Not understanding C++ Template Specialization And Constants

Question

I am trying to wrap my head around template specialization, and I am a bit confused (perhaps not understanding what typename actually is, or what the compiler expects)

Example 1 (Compiles):

template <typename A, typename... Args>
class Example
{
public:
    Example(){}
    virtual ~Example(){}
};

template <typename A, typename... Args>
class Example<A, int, Args...>{
    Example(){}
    virtual ~Example(){}
};

Example 2 (Compiles):

template <typename A, int, typename... Args>
class Example
{
public:
    Example(){}
    virtual ~Example(){}
};

template <typename A, typename... Args>
class Example<A, 2, Args...>{
    Example(){}
    virtual ~Example(){}
};

Example 3 (Fails):

template <typename A, typename... Args>
class Example
{
public:
    Example(){}
    virtual ~Example(){}
};

template <typename A, typename... Args>
class Example<A, 2, Args...>{
    Example(){}
    virtual ~Example(){}
};

The error is:

error: type/value mismatch at argument 2 in template parameter list for ‘template class Example

Questions:

First, I am new to generic programming, and I hope I am asking the right questions. The compiler spec terminology is still a bit foreign to me.

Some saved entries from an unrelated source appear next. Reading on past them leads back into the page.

Calculated properties

At the r2SCAN+rVV10//rev-vdW-DF2 level, the surface reaction HBr(ads) → Br(ads) + H(ads) on Mo(321) (remark: not checked against measurements) shows a ΔE_rxn (species adsorbed separately) of -2.99 eV. According to rev-vdW-DF2, the conversion of Al(N(CH3)2)2 and TiCl4 into Al(N(CH3)2)2Cl and TiCl3 (all adsorbed) on the aluminum-terminated (110) face of Al3Ti (remark: this method puts whole depositions too far uphill) has a ΔE_rxn (species adsorbed separately) of 0.08 eV. At the RPBE//rev-vdW-DF2 level, the reaction Ni(EtCp)* → Ni* + (EtCp)* on Si-terminated NiSi2(111) (remark: this method puts whole depositions too far uphill) shows a ΔE_rxn (species adsorbed separately) of 0.17 eV. At the r2SCAN+rVV10//rev-vdW-DF2 level, the reaction CHCHCCHCH* → CHCHC* + C2H2* on Si-terminated PtSi(011) (axes b < a < c) (remark: not checked against measurements) shows a ΔE_rxn (species adsorbed separately) of 1.41 eV.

First-principles data

orthorhombic Y3Ir2Ga2 (space group Pbcm), Mössbauer signal from 193Ir nuclei
functional: r2SCAN
isomer shift against Ir metal (Ir): 1.23 mm/s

First-principles data

amorphous InGaZnO_x (In/Ga/Zn molar ratio 10/1/1), O atom (neighbours Ga at 1.86 Å (which has 3 O), Zn at 2.08 Å (4 O), In at 2.20 Å (5 O), In at 2.39 Å (6 O); 2.21 Å from the defect) at an O vacancy (charge +1; the missing O was bonded to 2 Ga and 1 Zn; nearest metals Ga at 1.8 Å, Ga at 1.9 Å, Zn at 2.1 Å, Ga at 3.2 Å and In at 3.5 Å) by r2SCAN meta-GGA (remark: not checked against measurements; a learned potential made the glass; it may ionize in a larger cell; this form is never the stable one in HSE06) → isotropic ¹⁷O hyperfine coupling -64.4 MHz, principal ¹⁷O hyperfine value (smallest in size) -56.3 MHz, principal ¹⁷O hyperfine value (middle in size) -56.4 MHz, principal ¹⁷O hyperfine value (largest in size) -80.4 MHz
amorphous InGaZnO_x (In/Ga/Zn molar ratio 3/1/2), O atom (neighbours In at 2.08 Å (which has 5 O), In at 2.08 Å (4 O), In at 2.18 Å (5 O); 3.31 Å from the defect) at an O vacancy (charge +1; the missing O was bonded to 2 In and 1 Ga; nearest metals In at 1.9 Å, In at 2.1 Å, Ga at 2.3 Å, In at 3.3 Å and In at 3.7 Å) by HSE06 on r²SCAN geometries (remark: not checked against measurements; a learned potential made the glass; it may ionize in a larger cell; this form is never the stable one in HSE06) → isotropic ¹⁷O hyperfine coupling -38.7 MHz, principal ¹⁷O hyperfine value (smallest in size) -27.7 MHz, principal ¹⁷O hyperfine value (middle in size) -28.1 MHz, principal ¹⁷O hyperfine value (largest in size) -60.4 MHz
amorphous InGaZnO4 of low density (5.24 g/cm³), O atom (neighbours Zn at 1.97 Å (which has 4 O), In at 2.07 Å (5 O), In at 2.21 Å (6 O); 2.57 Å from the defect) at interstitial H (charge 0; as H on metal; nearest metals Zn at 1.7 Å, Zn at 1.8 Å, In at 3.0 Å, Zn at 3.1 Å and Ga at 3.5 Å) by LAK on r²SCAN geometries (remark: a learned potential made the glass; the structure isn't a minimum in HSE06; this form is never the stable one in HSE06) → isotropic ¹⁷O hyperfine coupling -24.4 MHz, principal ¹⁷O hyperfine value (smallest in size) -13.2 MHz, principal ¹⁷O hyperfine value (middle in size) -13.5 MHz, principal ¹⁷O hyperfine value (largest in size) -46.4 MHz
In-Zn-O in the amorphous phase (In:Zn at. ratio 1:2), O atom (neighbours Zn at 2.04 Å (which has 4 O), In at 2.13 Å (4 O), In at 2.22 Å (6 O), In at 2.31 Å (6 O); 2.98 Å from the defect) at an O vacancy (charge +1; the missing O was bonded to 4 In; nearest metals In at 1.9 Å, In at 2.1 Å, In at 2.5 Å, Zn at 2.9 Å and In at 2.9 Å) by LAK on r²SCAN geometries (remark: not checked against measurements; a learned potential made the glass; it may ionize in a larger cell; this form is never the stable one in HSE06) → isotropic ¹⁷O hyperfine coupling -65.3 MHz, principal ¹⁷O hyperfine value (smallest in size) -52.3 MHz, principal ¹⁷O hyperfine value (middle in size) -52.9 MHz, principal ¹⁷O hyperfine value (largest in size) -90.7 MHz
amorphous InGaZnO_x (In/Ga/Zn molar ratio 1/1/2), O atom (neighbours Ga at 1.84 Å (which has 4 O), Ga at 1.88 Å (3 O), Zn at 1.99 Å (4 O); 2.9 Å from the defect) at an O vacancy (charge +1; the missing O was bonded to 2 Ga and 1 Zn; nearest metals Ga at 1.7 Å, Ga at 2.2 Å, Ga at 3.1 Å, Zn at 3.3 Å and Zn at 3.4 Å) by LAK on r²SCAN geometries (remark: not checked against measurements; a learned potential made the glass; this form is never the stable one in HSE06) → isotropic ¹⁷O hyperfine coupling -104 MHz, principal ¹⁷O hyperfine value (smallest in size) -92.0 MHz, principal ¹⁷O hyperfine value (middle in size) -93.0 MHz, principal ¹⁷O hyperfine value (largest in size) -126 MHz
amorphous In-Ga-Zn oxide (In:Ga:Zn = 2:1:1), O atom (neighbours Ga at 2.02 Å (which has 6 O), In at 2.14 Å (4 O), In at 2.27 Å (5 O), In at 2.32 Å (4 O); 2.91 Å from the defect) at an O vacancy (charge +1; the missing O was bonded to 4 In; nearest metals In at 1.9 Å, In at 2.3 Å, In at 2.5 Å, In at 2.7 Å and In at 3.6 Å) by HSE06 on r²SCAN geometries (remark: not checked against measurements; a learned potential made the glass; this form is never the stable one in HSE06) → isotropic ¹⁷O hyperfine coupling -39.4 MHz, principal ¹⁷O hyperfine value (smallest in size) -30.5 MHz, principal ¹⁷O hyperfine value (middle in size) -30.8 MHz, principal ¹⁷O hyperfine value (largest in size) -56.9 MHz
In-Zn-O in the amorphous phase (In:Zn at. ratio 1:1), O atom (neighbours Zn at 1.98 Å (which has 4 O), In at 2.18 Å (6 O), In at 2.19 Å (5 O), Zn at 2.29 Å (4 O); 2.3 Å from the defect) at interstitial H (charge 0; as H on metal; nearest metals Zn at 1.7 Å, Zn at 1.8 Å, In at 3.0 Å, In at 3.1 Å and Zn at 3.2 Å) by HSE06 on r²SCAN geometries (remark: a learned potential made the glass; the structure isn't a minimum in HSE06; this form is never the stable one in HSE06) → isotropic ¹⁷O hyperfine coupling -27.3 MHz, principal ¹⁷O hyperfine value (smallest in size) -2.8 MHz, principal ¹⁷O hyperfine value (middle in size) -2.9 MHz, principal ¹⁷O hyperfine value (largest in size) -76.3 MHz
amorphous InGaZnO_x (In/Ga/Zn molar ratio 1/3/6), O atom (neighbours Ga at 1.88 Å (which has 4 O), Zn at 2.00 Å (3 O), Zn at 2.05 Å (4 O), Zn at 2.38 Å (5 O); 2.46 Å from the defect) at an O vacancy (charge +1; the missing O was bonded to 1 Ga and 3 Zn; nearest metals Zn at 1.7 Å, Zn at 1.9 Å, Zn at 2.2 Å, Zn at 2.9 Å and Ga at 2.9 Å) by LAK on r²SCAN geometries (remark: not checked against measurements; a learned potential made the glass; this form is never the stable one in HSE06) → isotropic ¹⁷O hyperfine coupling -32.4 MHz, principal ¹⁷O hyperfine value (smallest in size) -26.4 MHz, principal ¹⁷O hyperfine value (middle in size) -26.5 MHz, principal ¹⁷O hyperfine value (largest in size) -44.4 MHz
In-Ga-O in the amorphous phase (In:Ga at. ratio 1:1), O atom (neighbours Ga at 1.85 Å (which has 4 O), Ga at 1.89 Å (4 O), In at 2.06 Å (4 O); 2.78 Å from the defect) at an O vacancy (charge +1; the missing O was bonded to 2 In and 1 Ga; nearest metals Ga at 2.0 Å, In at 2.1 Å, In at 2.2 Å, Ga at 3.7 Å and In at 3.7 Å) by LAK on r²SCAN geometries (remark: not checked against measurements; a learned potential made the glass; this form is never the stable one in HSE06) → isotropic ¹⁷O hyperfine coupling -57.6 MHz, principal ¹⁷O hyperfine value (smallest in size) -49.9 MHz, principal ¹⁷O hyperfine value (middle in size) -50.1 MHz, principal ¹⁷O hyperfine value (largest in size) -72.9 MHz
amorphous InGaZnO_x (In/Ga/Zn molar ratio 1/2/1), O atom (neighbours Ga at 1.85 Å (which has 4 O), In at 2.03 Å (4 O), In at 2.13 Å (5 O); 5.2 Å from the defect) at an O vacancy holding one H (charge 0; as H on metal; the missing O was bonded to 1 In and 2 Ga; nearest metals Ga at 1.9 Å, In at 2.1 Å, Ga at 2.6 Å, Zn at 2.7 Å and In at 3.3 Å) by r2SCAN meta-GGA (remark: not checked against measurements; a learned potential made the glass; this form is never the stable one in HSE06) → isotropic ¹⁷O hyperfine coupling -23.6 MHz, principal ¹⁷O hyperfine value (smallest in size) -15.3 MHz, principal ¹⁷O hyperfine value (middle in size) -15.7 MHz, principal ¹⁷O hyperfine value (largest in size) -39.7 MHz
In-Ga-O in the amorphous phase (In:Ga at. ratio 1:2), O atom (neighbours Ga at 1.86 Å (which has 4 O), In at 2.07 Å (4 O), In at 2.08 Å (5 O); 1.92 Å from the defect) at an O vacancy (charge +1; the missing O was bonded to 4 In; nearest metals In at 2.2 Å, In at 2.3 Å, In at 2.3 Å, Ga at 3.3 Å and Ga at 3.6 Å) by r2SCAN meta-GGA (remark: not checked against measurements; a learned potential made the glass; it may ionize in a larger cell; this form is never the stable one in HSE06) → isotropic ¹⁷O hyperfine coupling -109 MHz, principal ¹⁷O hyperfine value (smallest in size) -101 MHz, principal ¹⁷O hyperfine value (middle in size) -102 MHz, principal ¹⁷O hyperfine value (largest in size) -124 MHz
amorphous InGaZnO_x (In/Ga/Zn molar ratio 1/1/4), O atom (neighbours Zn at 1.92 Å (which has 4 O), Zn at 2.01 Å (4 O), In at 2.18 Å (4 O), In at 2.21 Å (6 O); 3.31 Å from the defect) at an O vacancy (charge +1; the missing O was bonded to 2 In and 2 Zn; nearest metals In at 1.7 Å, Zn at 2.0 Å, Zn at 2.3 Å, Ga at 3.0 Å and In at 3.1 Å) by r2SCAN meta-GGA (remark: not checked against measurements; a learned potential made the glass; this form is never the stable one in HSE06) → isotropic ¹⁷O hyperfine coupling -38.7 MHz, principal ¹⁷O hyperfine value (smallest in size) -29.5 MHz, principal ¹⁷O hyperfine value (middle in size) -29.6 MHz, principal ¹⁷O hyperfine value (largest in size) -57.1 MHz
amorphous InGaZnO_x (In/Ga/Zn molar ratio 2/3/1), O atom (neighbours Ga at 1.93 Å (which has 3 O), Zn at 1.97 Å (4 O), Ga at 2.05 Å (5 O), In at 2.25 Å (5 O); 2.41 Å from the defect) at an O vacancy holding one H (charge 0; as H on metal; the missing O was bonded to 1 In and 2 Ga; nearest metals Ga at 1.8 Å, Ga at 1.9 Å, In at 2.2 Å, Ga at 3.5 Å and Ga at 3.8 Å) by HSE06 on r²SCAN geometries (remark: not checked against measurements; a learned potential made the glass; this form is never the stable one in HSE06) → isotropic ¹⁷O hyperfine coupling -50.1 MHz, principal ¹⁷O hyperfine value (smallest in size) -42.2 MHz, principal ¹⁷O hyperfine value (middle in size) -42.3 MHz, principal ¹⁷O hyperfine value (largest in size) -65.9 MHz
In-Zn-O in the amorphous phase (In:Zn at. ratio 1:3), O atom (neighbours Zn at 1.90 Å (which has 3 O), Zn at 1.93 Å (4 O), Zn at 2.01 Å (4 O), In at 2.16 Å (6 O); 3.43 Å from the defect) at an O vacancy (charge +1; the missing O was bonded to 1 In and 3 Zn; nearest metals Zn at 2.0 Å, Zn at 2.2 Å, In at 2.4 Å, Zn at 2.8 Å and Zn at 3.4 Å) by r2SCAN meta-GGA (remark: not checked against measurements; a learned potential made the glass; it may ionize in a larger cell; this form is never the stable one in HSE06) → isotropic ¹⁷O hyperfine coupling -44.9 MHz, principal ¹⁷O hyperfine value (smallest in size) -35.3 MHz, principal ¹⁷O hyperfine value (middle in size) -35.6 MHz, principal ¹⁷O hyperfine value (largest in size) -63.7 MHz
Ga-Zn-O in the amorphous phase (Ga:Zn at. ratio 1:5), O atom (neighbours Ga at 1.84 Å (which has 3 O), Zn at 1.89 Å (4 O), Zn at 2.01 Å (4 O), Zn at 2.41 Å (4 O); 2.44 Å from the defect) at an O vacancy (charge +1; the missing O was bonded to 1 Ga and 3 Zn; nearest metals Ga at 1.7 Å, Zn at 1.9 Å, Zn at 2.2 Å, Zn at 2.7 Å and Zn at 3.3 Å) by r2SCAN meta-GGA (remark: not checked against measurements; a learned potential made the glass; the structure isn't a minimum in HSE06; this form is never the stable one in HSE06) → isotropic ¹⁷O hyperfine coupling -25.6 MHz, principal ¹⁷O hyperfine value (smallest in size) -13.1 MHz, principal ¹⁷O hyperfine value (middle in size) -13.3 MHz, principal ¹⁷O hyperfine value (largest in size) -50.4 MHz
Ga-Zn-O in the amorphous phase (Ga:Zn at. ratio 5:1), O atom (neighbours Ga at 1.89 Å (which has 4 O), Ga at 1.89 Å (3 O), Ga at 1.90 Å (4 O); 3.35 Å from the defect) at an O vacancy holding one H (charge 0; as H on metal; the missing O was bonded to 3 Ga; nearest metals Ga at 1.7 Å, Ga at 1.9 Å, Ga at 2.1 Å, Ga at 3.4 Å and Ga at 3.5 Å) by LAK on r²SCAN geometries (remark: not checked against measurements; a learned potential made the glass; it may ionize in a larger cell; this form is never the stable one in HSE06) → isotropic ¹⁷O hyperfine coupling -64.8 MHz, principal ¹⁷O hyperfine value (smallest in size) -59.3 MHz, principal ¹⁷O hyperfine value (middle in size) -59.4 MHz, principal ¹⁷O hyperfine value (largest in size) -75.8 MHz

• What is happening? Is the compiler trying to treat the constant as typename?
• If typename can be specialized as int, and int can be specialized as 2, why can't a typename be specialized as 2?
• What would be a "proper" method to specialize the class with int or enum?
• Am I asking the right questions?

Thank you

EDIT/Solution:

After I understood what is going on (from Yakk's explanation), here is how my final solution looks like. I read somewhere by one of the C++ guru's that "You can solve any problem by adding another layer of abstraction". Now I know what that means :D

 enum ETypes
{
    UNKNOWN = 0,
    INT = 1,
    FLOAT = 2,
    STRING = 3,
    FUNC = 4,
};

// This is to use the ETypes as a type.
// Note that T is not a type, hence use it as RHS
template<ETypes T>
class ETypeName
{
public:
    ETypes type = T;
};


// The example
template <typename A, typename... Args>
class Example
{
private:
    Example();              // Hide the constructor as private
                            // to generate compilation error
    virtual ~Example(){}
};


// LOOK! We can use the Enum to specialize the class.
template <>
class Example<ETypeName<ETypes::INT>>{
public:
    ETypes mType;
    Example():mType(ETypes::INT){}
    virtual ~Example(){}
};

And in main():

    Example<ETypeName<ETypes::INT>> x;

    // This can't happen. Private constructor. Not specialized yet
//  Example<ETypeName<ETypes::FLOAT>> x1;

Answer 1

A primary specialization looks like this:

template <typename A, typename... Args>
class Example

When you type Example<stuff goes here>, it is always matched against the primary specialization's <typename A, typename... Args> argument list.

This is a completely different beast:

template <typename A, typename... Args>
class Example<A, int, Args...>

This is a secondary specialization. Here,

template <typename A, typename... Args>

is not the argument list, but rather the deduction list.

The argument list is:

class Example<A, int, Args...>

here. What is between the <> is only used to pattern match against arguments passed to the primary specialization.

Types and non-type template parameters are different things. The primary specialization details what arguments are type, and what arguments are non-type.

Once they have matched against the primary, each of the secondary specializations are pattern matched against the arguments. Each viable candidate is examined, and a reasonably complex system is used to determine which is "more specialized", the rules of which I won't go into here.